In full disclosure this practice was part of one of my doctoral classes but the subject of poverty was so timely and the process so fulfilling that I thought it might be helpful to share here. Advent and Christmas reminds us that God is with us and that Jesus came into the world for and among the poor first as the shepherds were the first (non family or animals) to see him. My daily meditations on grief about the poor taught me many things about myself that I'd like to share.
- Grief is not to be taken lightly. Reflecting on grief and not moving directly to hope or a solution is very, very difficult for me. But I discovered that by dwelling on my grief for my neighbor without rushing the process I was able to empathize much more deeply with my neighbor and appreciate hope in a profound way as well. The process brought up reminders of other grief in my life. I remembered my step-mom who died on Dec 1, 2013. Although the grief is gone the loss is still felt. I still mourn and grieve but I don't stay there. Bringing back the feelings of grief related to something else helped me to do some healing regarding her loss. This healing process was a means of grace. I feel like I've just scratched the surface but I also feel like I've discovered a new discipline that will help me grow stronger emotionally as well as spiritually.
- My connection to poverty is loose at best. Poverty is defined differently by different people. I understand that it is not only about measurable income or wealth but also about a state of mind toward needs and whole living. Yet even with this broader definition I have a hard time wrapping my head around poverty because I don't embody poverty. While the fact that my county, though affluent, has homelessness troubles me deeply I still have only a dim idea of what poverty is really like. I can point to injustice.
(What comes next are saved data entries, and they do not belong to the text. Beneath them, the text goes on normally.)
O23 -0.00621 -0.00545 -0.01451
O24 -0.00066 -0.00597 0.00110
Ga1 -0.00151 -0.00818 0.00332
Ga2 0.00154 -0.01549 0.00679
Ga3 0.00135 0.00680 0.00351
Ga4 0.00398 0.01423 -0.01124
Ga5 0.00457 -0.02650 -0.00063
Y1 -0.00537 0.01960 -0.01328
Y2 0.00043 -0.00615 0.00383
Y3 -0.00008 0.00447 0.00175

O16 moved by 0.00005 0.00401 0.01446
B1 0.00101 -0.00351 -0.00230
B2 0.00056 -0.00754 -0.00014
B3 0.00276 0.00742 0.00010
B4 -0.00451 0.01347 -0.00070
B5 -0.00022 0.00411 -0.00132
B6 -0.01066 0.04642 0.08461
B7 -0.00863 -0.01474 0.00166
B8 0.00554 -0.01335 0.00067
O1 0.00055 0.00035 0.00531
O2 -0.00007 0.01547 -0.00606
O3 0.00219 0.00297 0.00618
O4 0.00233 0.00232 -0.00210
O5 -0.00239 0.00217 0.00526
O6 -0.02329 0.01117 -0.02330
O7 -0.00058 -0.01008 0.01190
O8 -0.00419 -0.01135 0.01102
O9 -0.01008 -0.00630 0.01295
O10 -0.00952 0.01265 0.01493
O11 -0.00114 -0.00341 -0.00145
O12 0.01169 -0.00722 0.01602
O13 0.00058 -0.00327 0.00499
O14 0.01118 0.00298 -0.02556
O15 0.00072 -0.00101 0.00367
O16 0.03064 -0.09142 -0.14741
O17 -0.00082 -0.00146 0.00395
O18 -0.00173 0.01548 -0.00853
O19 0.00224 0.00240 -0.00100
O20 -0.00372 0.00511 0.00281
O21 0.00129 0.00435 -0.00077
O22 0.00335 -0.00720 -0.00148
O23 0.01389 0.01943 0.01968
O24 0.00140 0.00612 -0.00078
Ga1 -0.00042 0.00068 -0.01548
Ga2 -0.01105 -0.00649 0.00820
Ga3 0.00145 0.00191 -0.00537
Ga4 0.00242 0.00029 0.01374
Ga5 -0.00010 0.01170 0.02683
Y1 -0.00232 -0.00077 0.01659
Y2 0.00023 0.00105 -0.01731
Y3 -0.00060 -0.00091 -0.01001

O16 moved by -0.00005 -0.00401 -0.01446
B1 0.00232 0.00057 0.00495
B2 -0.00086 0.01453 -0.00215
B3 -0.00252 -0.01435 0.00222
B4 0.00116 -0.01062 -0.00200
B5 -0.00062 -0.00095 0.00327
B6 0.01439 -0.04615 -0.08487
B7 0.00142 0.01415 -0.00103
B8 -0.00479 0.01031 -0.00272
O1 -0.00307 -0.00202 -0.00605
O2 -0.00272 -0.01927 0.00616
O3 0.00048 -0.00262 -0.00698
O4 0.00053 -0.00315 0.00339
O5 -0.00038 0.00216 -0.00654
O6 0.01834 -0.00625 0.02445
O7 -0.00222 0.01064 -0.01297
O8 0.00158 0.01125 -0.01038
O9 0.00991 0.00703 -0.01220
O10 0.00975 -0.01424 -0.01518
O11 0.00391 0.00718 0.00139
O12 -0.00946 0.00902 -0.01557
O13 -0.00121 0.00129 -0.00489
O14 -0.01442 -0.00672 0.02482
O15 0.00210 -0.00050 -0.00480
O16 -0.02177 0.09336 0.14943
O17 0.00082 0.00269 -0.00410
O18 0.00169 -0.01632 0.00792
O19 -0.00376 -0.00499 -0.00212
O20 0.00096 -0.00358 -0.00159
O21 0.00317 -0.00895 0.00017
O22 -0.00061 0.00286 0.00281
O23 -0.01089 -0.01551 -0.01875
O24 -0.00076 -0.00421 0.00075
Ga1 -0.00107 -0.00218 0.01538
Ga2 0.00755 -0.00081 -0.01324
Ga3 0.00096 0.00363 0.00871
Ga4 -0.00096 0.00136 -0.01390
Ga5 -0.00169 -0.00913 -0.02474
Y1 0.00233 0.00063 -0.01635
Y2 -0.00024 -0.00109 0.01732
Y3 0.00062 0.00093 0.00997

Ga1 moved by 0.01500 0.00000 0.00000
B1 0.07594 -0.02579 0.00866
B2 -0.00004 0.00335 -0.00147
B3 0.07349 -0.02742 0.01161
B4 -0.00252 0.00232 -0.00137
B5 -0.01463 -0.00803 -0.00545
B6 0.00105 0.00002 0.00022
B7 -0.02410 -0.01018 -0.00564
B8 -0.00129 -0.00114 -0.00095
O1 -0.00895 0.00945 0.00116
O2 -0.00233 -0.00162 -0.00058
O3 0.01572 0.02680 0.01697
O4 0.00216 -0.00216 -0.00068
O5 0.01935 0.00594 -0.02103
O6 -0.00083 0.00462 0.00209
O7 0.01758 0.03275 0.02009
O8 -0.00024 -0.00173 -0.00083
O9 0.00745 0.00638 -0.00966
O10 0.00142 0.00096 0.00215
O11 -0.00624 0.01000 0.00094
O12 0.00043 0.00060 -0.00009
O13 0.01899 -0.00659 0.00782
O14 0.00146 -0.00403 0.00182
O15 0.00756 -0.00094 0.00236
O16 -0.00297 0.00206 0.00164
O17 -0.00078 0.00554 0.00042
O18 -0.00050 -0.00014 -0.00189
O19 0.00426 -0.00462 0.00114
O20 -0.00268 0.00188 -0.00044
O21 0.00231 0.00369 0.00069
O22 0.00055 -0.00445 0.00171
O23 0.02172 -0.00549 0.00896
O24 0.00118 0.00002 -0.00058
Ga1 -0.23175 -0.03895 -0.03984
Ga2 0.00027 -0.00432 -0.00255
Ga3 0.00835 0.00001 0.00121
Ga4 0.00056 0.00292 0.00091
Ga5 0.01975 0.01464 -0.00506
Y1 -0.00969 0.00173 0.00522
Y2 -0.00925 0.00135 0.00483
Y3 0.01725 0.01057 -0.00450

Ga1 moved by -0.01500 0.00000 0.00000
B1 -0.07308 0.02360 -0.00521
B2 -0.00019 0.00363 -0.00082
B3 -0.07279 0.01958 -0.01006
B4 -0.00082 0.00062 -0.00129
B5 0.01394 0.01139 0.00736
B6 0.00603 0.00042 -0.00074
B7 0.01681 0.00952 0.00628
B8 0.00216 -0.00204 -0.00101
O1 0.00656 -0.01125 -0.00191
O2 -0.00047 -0.00218 0.00060
O3 -0.01218 -0.02471 -0.01622
O4 0.00068 0.00136 0.00197
O5 -0.02675 -0.00080 0.02351
O6 -0.00360 0.00007 -0.00150
O7 -0.02136 -0.03398 -0.02302
O8 -0.00241 0.00138 0.00165
O9 -0.00403 -0.00605 0.00761
O10 -0.00143 -0.00219 -0.00204
O11 0.00894 -0.00611 -0.00095
O12 0.00209 0.00109 0.00083
O13 -0.01982 0.00447 -0.00753
O14 -0.00410 0.00052 -0.00217
O15 -0.00481 -0.00056 -0.00349
O16 0.00455 0.00050 0.00137
O17 0.00080 -0.00441 -0.00058
O18 0.00042 -0.00065 0.00132
O19 -0.00579 0.00199 -0.00416
O20 -0.00014 -0.00037 0.00159
O21 0.00215 -0.00829 -0.00123
O22 0.00222 0.00011 -0.00044
O23 -0.01905 0.00936 -0.00903
O24 -0.00055 0.00195 0.00052
Ga1 0.23170 0.03726 0.03885
Ga2 -0.00267 -0.00123 -0.00076
Ga3 -0.00594 0.00554 0.00210
Ga4 0.00092 -0.00137 -0.00085
Ga5 -0.01956 -0.01438 0.00479
Y1 0.00962 -0.00169 -0.00515
Y2 0.00931 -0.00137 -0.00490
Y3 -0.01735 -0.01075 0.00473

Ga1 moved by 0.00007 0.01500 0.00000
B1 0.02842 -0.00262 0.01211
B2 -0.00275 0.01256 -0.00248
B3 0.03063 -0.00895 0.01371
B4 -0.00261 0.00747 -0.00252
B5 0.00830 0.05884 -0.00780
B6 0.00379 -0.00894 0.00000
B7 0.00527 0.05790 -0.01272
B8 -0.00017 -0.00995 -0.00012
O1 -0.00754 -0.01801 -0.00586
O2 -0.00382 -0.00601 -0.00419
O3 0.02273 0.05053 0.03063
O4 0.00375 -0.00576 -0.00036
O5 -0.01338 0.03961 -0.00282
O6 -0.00212 0.00615 -0.00399
O7 0.02551 0.06001 0.03503
O8 0.00002 -0.00430 -0.00046
O9 -0.00944 0.04245 -0.00494
O10 -0.00038 0.00306 -0.00384
O11 -0.00552 -0.01577 -0.00560
O12 -0.00069 -0.00161 -0.00356
O13 -0.00723 0.02907 -0.00850
O14 -0.00254 0.00208 0.00384
O15 -0.00946 -0.01711 0.00211
O16 0.00180 0.00871 0.00093
O17 0.00545 -0.02818 0.00023
O18 0.00147 -0.00803 0.00801
O19 -0.00716 -0.01467 0.00172
O20 -0.00155 0.00620 -0.00121
O21 0.00718 -0.03069 -0.00043
O22 0.00273 -0.00625 0.00428
O23 -0.00268 0.03473 -0.00903
O24 0.00274 0.00367 0.00728
Ga1 -0.03968 -0.29296 -0.04866
Ga2 -0.00278 -0.00580 0.00364
Ga3 -0.00188 0.04056 0.00641
Ga4 0.00289 0.00474 -0.00609
Ga5 -0.01579 -0.01964 -0.01985
Y1 -0.00257 0.02817 0.02455
Y2 -0.00207 0.02476 0.02230
Y3 -0.00885 -0.01602 -0.02175

Ga1 moved by -0.00007 -0.01500 0.00000
B1 -0.02513 -0.00072 -0.00928
B2 0.00252 -0.00556 0.00018
B3 -0.03035 0.00237 -0.01162
B4 -0.00074 -0.00454 -0.00012
B5 -0.00895 -0.05617 0.01025
B6 0.00332 0.00935 -0.00049
B7 -0.01259 -0.05777 0.01270
B8 0.00103 0.00683 -0.00187
O1 0.00519 0.01650 0.00499
O2 0.00103 0.00219 0.00424
O3 -0.01754 -0.04783 -0.02834
O4 -0.00091 0.00495 0.00167
O5 0.01103 -0.03543 0.00127
O6 -0.00233 -0.00150 0.00453
O7 -0.03160 -0.06235 -0.03997
O8 -0.00267 0.00396 0.00126
O9 0.00929 -0.04161 0.00564
O10 0.00039 -0.00428 0.00400
O11 0.00815 0.01942 0.00572
O12 0.00320 0.00332 0.00427
O13 0.00797 -0.03470 0.01179
O14 -0.00015 -0.00551 -0.00423
O15 0.01234 0.01565 -0.00333
O16 -0.00018 -0.00613 0.00208
O17 -0.00546 0.02935 -0.00045
O18 -0.00155 0.00724 -0.00854
O19 0.00548 0.01208 -0.00464
O20 -0.00128 -0.00470 0.00236
O21 -0.00271 0.02606 -0.00005
O22 0.00003 0.00188 -0.00300
O23 0.00399 -0.02838 0.00667
O24 -0.00210 -0.00174 -0.00736
Ga1 0.03878 0.29305 0.04892
Ga2 0.00038 0.00026 -0.00694
Ga3 0.00428 -0.03501 -0.00308
Ga4 -0.00139 -0.00322 0.00614
Ga5 0.01575 0.01941 0.01979
Y1 0.00253 -0.02815 -0.02479
Y2 0.00210 -0.02481 -0.02212
Y3 0.00884 0.01628 0.02175

Ga1 moved by 0.00005 0.00401 0.01446
B1 0.02290 0.03050 -0.00856
B2 0.00087 0.00414 0.00289
B3 0.02202 0.02765 -0.00989
B4 -0.00050 0.00197 0.00319
B5 -0.01285 -0.01435 -0.01152
B6 0.00059 -0.00090 0.01484
B7 -0.01624 -0.01837 -0.01251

I can give examples of people who identify as poor and tell their stories of struggle but their injustices and struggles are not mine. I cannot fully grieve those. What I discovered is that what I can grieve is my brokenness that perpetuates the systems that contribute to the problem.
- The creative process needs a revival in the church. Why is it that we do crafts, sing songs, dance, and do skits with our children and youth for religious education but stop short after graduation? The funnel of creativity is limited after high school to church choirs and occasional musical offerings. You might find larger churches doing liturgical dances or out of the box churches highlighting art during worship but it is not common practice. The process that I took in looking for a place to take a picture awakened my soul! I wanted to show why we needed to do more in this world without using words or logical fallacies or conversely something that would make a good Instagram photo (although I think it would). I discovered that this undertaking opened my own eyes and perhaps let me see just a glimpse through the eyes of God.
- I am my own blind-spot. When reflecting on poverty I wanted to point to the flaws in our education systems, our government, and our justice systems. Yet time and time again God kept saying, "Yes but..." I have a role to play in this as well. I discovered that brokenness was a harsh reminder of my role in what I grieve.